T2I-MultiLingen: A Multilingual Image Generation Framework for Complex Text Prompting
Jiawen Guo
TLDR
Experimental results showed that T2I-MultiLingen significantly outperformed current state-of-the-art (SOTA) models in both quantitative metrics of monolingual semantic alignment for Chinese and English and subjective evaluations of image generation quality, effectively enabling precise visualization of complex semantic scenes.
Abstract
In the field of complex text prompt-driven image synthesis, most current mainstream research focuses on English-centric systems. When encountering Chinese text prompts with complex attribute descriptions or multiple objects, models struggle to accurately parse the semantics, which significantly limits the application efficacy of multimodal generation technologies in Chinese scenarios. To address the above issues, this study proposes T2I-MultiLingen, a training-free generation framework supporting Chinese and English scenarios, which achieves precise mapping of complex semantic scenes through the chain-of-thought reasoning mechanism of multimodal large language models.
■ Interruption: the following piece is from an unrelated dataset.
of a and b, and 1.85 normal to that of the calculated P2_1/c cell"}, "vCPU_hours": 35, "longest_run": "Our DFT code, PBE0 DFPT Γ-point phonons with their ground state (32 atoms, 9 k-points): 54 min on 32 vCPUs (AMD EPYC)"}, {"method": "r²SCAN0", "program": "our DFT code", "structure_from": "r²SCAN0", "calculation": "the dielectric response", "qualified_as": {"refractive index": "of the electrons alone, at long wavelengths", "birefringence": "of the electrons alone, at long wavelengths; in size"}, "caution": "Some of these results are doubtful; see the notes after them.", "values": {"static permittivity": 11.8, "electronic permittivity": 3.24, "refractive index": 1.8, "birefringence": 0.142}, "details": {"static permittivity": "a mean over directions, with 14.4 along a, 9.29 across it in the plane of a and b, and 11.7 normal to that of the calculated P2_1/c cell", "electronic permittivity": "a mean over directions, with 3.31 along a, 3.04 across it in the plane of a and b, and 3.38 normal to that of the calculated P2_1/c cell", "refractive index": "a mean over directions, with 1.82 along a, 1.74 across it in the plane of a and b, and 1.84 normal to that of the calculated P2_1/c cell"}, "vCPU_hours": 48, "longest_run": "Our DFT code, r²SCAN0 DFPT Γ-point phonons with their ground state (32 atoms, 9 k-points): 81 min on 32 vCPUs (Intel Xeon)"}, {"method": "r²SCANh", "program": "our DFT code", "structure_from": "r²SCANh", "calculation": "the dielectric response", "qualified_as": {"refractive index": "of the electrons alone, at long wavelengths", "birefringence": "of the electrons alone, at long wavelengths; in size"}, "caution": "Some of these results are doubtful; see the notes after them.", "values": {"static permittivity": 12.2, "electronic permittivity": 3.4, "refractive index": 1.84, "birefringence": 0.155}, "details": {"static permittivity": "a mean over directions, with 14.8 along a, 9.56 across it in the plane of a and b, and 12.2 normal to that of the calculated P2_1/c cell", "electronic permittivity": "a mean over directions, with 3.48 along a, 3.17 across it in the plane of a and b, and 3.55 normal to that of the calculated P2_1/c cell", "refractive index": "a mean over directions, with 1.87 along a, 1.78 across it in the plane of a and b, and 1.89 normal to that of the calculated P2_1/c cell"}, "vCPU_hours": 61, "longest_run": "Our DFT code, r²SCANh DFPT Γ-point phonons with their ground state (32 atoms,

The framework designs a cognitive chain guidance module, which leverages the logical reasoning capabilities of large models to perform hierarchical semantic parsing of complex scene descriptions in Chinese or English, and integrates regional feature generation methods to construct an accurate mapping from text to visual representations. Additionally, a dynamic semantic fusion regulation mechanism based on visual-language models is established, which dynamically generates evaluation coefficients based on assessment results to achieve adaptive weighted fusion of dual-path outputs. Experimental results showed that T2I-MultiLingen significantly outperformed current state-of-the-art (SOTA) models in both quantitative metrics of monolingual semantic alignment for Chinese and English and subjective evaluations of image generation quality, effectively enabling precise visualization of complex semantic scenes. The code for the relevant algorithm implementation has been open-sourced at https://github.com/GavinGuo000/T2I-MultiLingen.